August 7, 2008
Feist makes a big splash
Feist
At Deer Lake Park on Tuesday, August 5

Andrea Chan, 22
“Feist has a very throaty and raspy voice, but it’s honey-like as well, so she sounds very sexy.

Katy Moran, 20
“It was probably one of the most creative and phenomenal shows that I’ve ever seen. Deer Lake is a really good place to see a show outdoors. The acoustics are really great; I was so impressed. And she’s got great stage presence, too. She knows how to rile up the crowd.”

Brian Andrew, 19
“She entrapped my mind and my soul. It was good.
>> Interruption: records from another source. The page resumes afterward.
Simulation summary

AgScY2 (P4/mmm, No. 123) was studied in EV93, where its density of states within about 0.2 eV of the Fermi level equals 1.536 states/eV per atom and its mean Fermi velocity equals 2.188 10⁵ m/s.
Within DFT (r2SCAN), a (110) film of Ta3Ag2 (about 7 Å thick) is found to have a density of states within about 0.2 eV of the Fermi level of 0.649 states/eV per atom.
an Al2ZnAu2(010) slab (Pmmn, No. 59) (10.8 Å film) was studied in SOGGA (remark: doubtful), where its density of states within about 0.2 eV of the Fermi level equals 0.274 states/eV per atom.
AgPd2Y4 (R-3m, No. 166) was studied in hybrid DFT (HSE06), where its density of states within about 0.2 eV of the Fermi level equals 0.578 states/eV per atom.
In experiments on CeRuSiH (P4/nmm), the ordered moment is 1.68 μB (for Ce, 1.5 K, neutron powder diffraction). Within PBEsol+SOC, CeRuSiH (P4/nmm) is found to have a density of states within about 0.2 eV of the Fermi level of 1.418 states/eV per atom, a largest spin moment on one atom of 0.277 μB and a largest orbital moment on one atom, in size of 0.157 μB.
Within r²SCAN+SOC, a Pt2YCa(110) slab (Fm-3m, No. 225) (12.1 Å film) (remark: doubtful) is found to have a density of states within about 0.2 eV of the Fermi level of 0.498 states/eV per atom.
Within DFT (r2SCAN), a CuPd3Fe(110) slab (Cmcm, No. 63) (7.6 Å film) is found to have a density of states within about 0.2 eV of the Fermi level of 0.525 states/eV per atom and a largest spin moment on one atom of 3.589 μB.
ZrFeSb (P63mc) was studied in GAM, where its density of states within about 0.2 eV of the Fermi level equals 0.739 states/eV per atom, its spin polarisation near the Fermi level equals -42.16 % and its largest spin moment on one atom equals 2.032 μB.
A slab cut parallel to the (110) plane of RuV (about 8 Å thick, with Mn for the outermost Ru) was studied in DFT (PBEsol) (remark: doubtful), where its density of states within about 0.2 eV of the Fermi level equals 0.882 states/eV per atom, its spin polarisation near the Fermi level equals -17.54 % and its largest spin moment on one atom equals 0.993 μB.
a CuPt6Co5(010) slab (Cmmm, No. 65) (17.1 Å film) was studied in DFT (r2SCAN), where its density of states within about 0.2 eV of the Fermi level equals 0.727 states/eV per atom, its spin polarisation near the Fermi level equals -56.69 % and its largest spin moment on one atom equals 2.278 μB.
Within hybrid DFT (HSE06), a GaCuAuSc(110) slab (F-43m, No. 216) (8.9 Å film) is found to have a density of states within about 0.2 eV of the Fermi level of 0.304 states/eV per atom.
a ZnPd2V(110) slab (P4/mmm, No. 123) (7.7 Å film) was studied in MS-B86bl, where its density of states within about 0.2 eV of the Fermi level equals 0.627 states/eV per atom, its spin polarisation near the Fermi level equals 26.86 % and its largest spin moment on one atom equals 2.197 μB.
Within DFT-LDA, ScPd5Zn4 (P4/mmm) is found to have a density of states within about 0.2 eV of the Fermi level of 0.331 states/eV per atom.
Within r²SCAN+SOC, an InAuPd(11-20) slab (R-3m, No. 166) (6.6 Å film) is found to have a density of states within about 0.2 eV of the Fermi level of 0.326 states/eV per atom.
Within DFT-LDA, an Al3Cr(0001) slab (P6_3/mmc, No. 194) (9.1 Å film) is found to have a density of states within about 0.2 eV of the Fermi level of 0.499 states/eV per atom, a spin polarisation near the Fermi level of 1.36 % and a largest spin moment on one atom of 1.995 μB.
A slab cut parallel to the (010) plane of In3Rh2Ir (about 13 Å thick ({110} on the underlying cubic axes), with Tl for the outermost In) was studied in SG4, where its density of states within about 0.2 eV of the Fermi level equals 0.527 states/eV per atom.
Within DFT (PBEsol), a W4VTa3(110) slab (P4/mmm, No. 123) (9.0 Å film) is found to have a density of states within about 0.2 eV of the Fermi level of 0.882 states/eV per atom.
Within DFT (r2SCAN), the (110) surface of Ir2CoZn (P4mm) (3.8 Å film) is found to have a density of states within about 0.2 eV of the Fermi level of 0.915 states/eV per atom, a spin polarisation near the Fermi level of -4.04 % and a largest spin moment on one atom of 1.916 μB.
a Nb4TiGe3(101) slab (I4/mcm, No. 140) (11.2 Å film) was studied in DFT (PBEsol), where its density of states within about 0.2 eV of the Fermi level equals 0.721 states/eV per atom.
The (110) surface of YScAuAg (F-43m) (9.8 Å film) was studied in mBEEF, where its density of states within about 0.2 eV of the Fermi level equals 0.901 states/eV per atom.
The (11-20) surface of SrMgPd2 (R-3m) (9.0 Å film) was studied in vdW-DF-C09 (remark: doubtful), where its density of states within about 0.2 eV of the Fermi level equals 0.369 states/eV per atom.
The (010) surface of YSc5S6 (C2/m) (5.5 Å film) was studied in hybrid DFT (HSE06), where its density of states within about 0.2 eV of the Fermi level equals 0.332 states/eV per atom.
Within DFT (r2SCAN), a (001) film of CrPd4 (about 8 Å thick) (remark: not the ground state) is found to have a density of states within about 0.2 eV of the Fermi level of 1.047 states/eV per atom, a spin polarisation near the Fermi level of 62.51 % and a largest spin moment on one atom of 3.710 μB.
The (101) surface of Sr2Cu6As5 (I4/mmm) (12.4 Å film) was studied in r²SCAN+rVV10+SOC (remark: doubtful: the cells may differ in a second way, such as a distortion that only some of them made, so their differences needn't come from the stated change), where its density of states within about 0.2 eV of the Fermi level equals 0.328 states/eV per atom.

I enjoyed it.”

Mike Bakajic, 26
“The concert was awesome and the night was great. Sea Lion Woman was the best song of the night. She sounds just like she does on her CD and it was great to hear it live.”
It’s hard to say why, exactly, but Leslie Feist seemed obsessed with the water. Maybe it was due to the scorching heat that preceded her set on Tuesday, or maybe it was the fact that the stage at Burnaby’s Deer Lake Park sat so close to the lake itself, but the Calgary-raised and Toronto-based chanteuse couldn’t stop talking about all things nautical during her 90-minute concert.
Sporting yacht-club-issue gear, with the singer in a white dress mottled with splashes of neon orange and yellow and her backing musicians in head-to-toe white outfits, Feist and her band launched into the thumping blues of “When I Was a Young Girl” just after 8:30 p.m.
Breakout hit “Mushaboom” followed, with the Juno winner donning an acoustic guitar for the bubbly number. Silhouetted images of plants being watered were projected behind the group while a crew member rushed to the stage during the tune’s honky-tonk piano solo, showering Feist with a bucketful of confetti flowers.
After barrelling through the spunky alt-country of “I Feel It All”, the performer’s backup band took a breather. “Anyone have a boat?” she asked the crowd as she stood alone for the sultry sea chantey “Honey Honey”.
Hunched over her microphone, Feist began layering a series of vocal lines atop one another before crooning a melancholy verse. The tune’s middle section found her ditching looped backups in favour of voices from the audience, conducting men and women in their respective contributions of haunting oohs and aaahs. “Together you are the mer-people,” she marvelled as she clutched her cherry-red electric guitar to her chest.
A twangy cover of Lucinda Williams’s “Over Time” kept things mellow while the band stood backstage—“Those boys are such rock ’n’ rollers,” Feist joked of the quiet interlude—but the second the foursome sauntered back to their instruments for “1234”, a surge of excitement shot through the crowd.
Frantically dancing and clapping along to the iPod anthem, the fans quickly fell out of time, much to the vocalist’s chagrin. “You’re clapping on the opposite beat,” she said, laughing at the rhythmically challenged. “Maybe you should change your excitement to singing.”
Unfortunately, the feel-good vibe left over from that fan favourite took a quick nosedive as the band dialled down the rock for the tepid dad-jazz number “Gatekeeper.” “It’s probably hard to plan ahead,” Feist cooed, likely unaware that the sickeningly smooth track would prove such a downer.
Fortunately, she rebounded with an inspired performance of “I’m Sorry”, which had her calling out once again to her singing sea creatures. “I’m going to milk this mer thing,” she told the audience. Mixing her metaphors, the artist asked Deer Lake to sing like wolves facing the moon as her outfit slid into a breezy wash of melodica and glockenspiel.
Gospel rave-up “Sea Lion Woman” was the night’s most intense performance, as Feist channelled both Tina Turner and a southern preacher for the raucous track. Scandalously sexy legs cancanned on the screen behind the band, while four-part harmonies and steady tambourine hits built up to a crashing finale.
Tossing her guitar to the side, Feist quivered along to Jesse Baird’s pummelling tom-tom beats, shuffling her feet and whipping her long chestnut hair about before letting out some fiercely feral screams.
“Let It Die” finished the 15-song set on a bittersweet note. “Here’s a very sad song to leave a little pool of sadness at the bottom of your heart,” Feist proclaimed before crying out about “the saddest part of a broken heart”. With an adoring Deer Lake crowd standing in quiet awe throughout the breakup ballad, it turns out that the saddest part is actually watching Feist walk off-stage.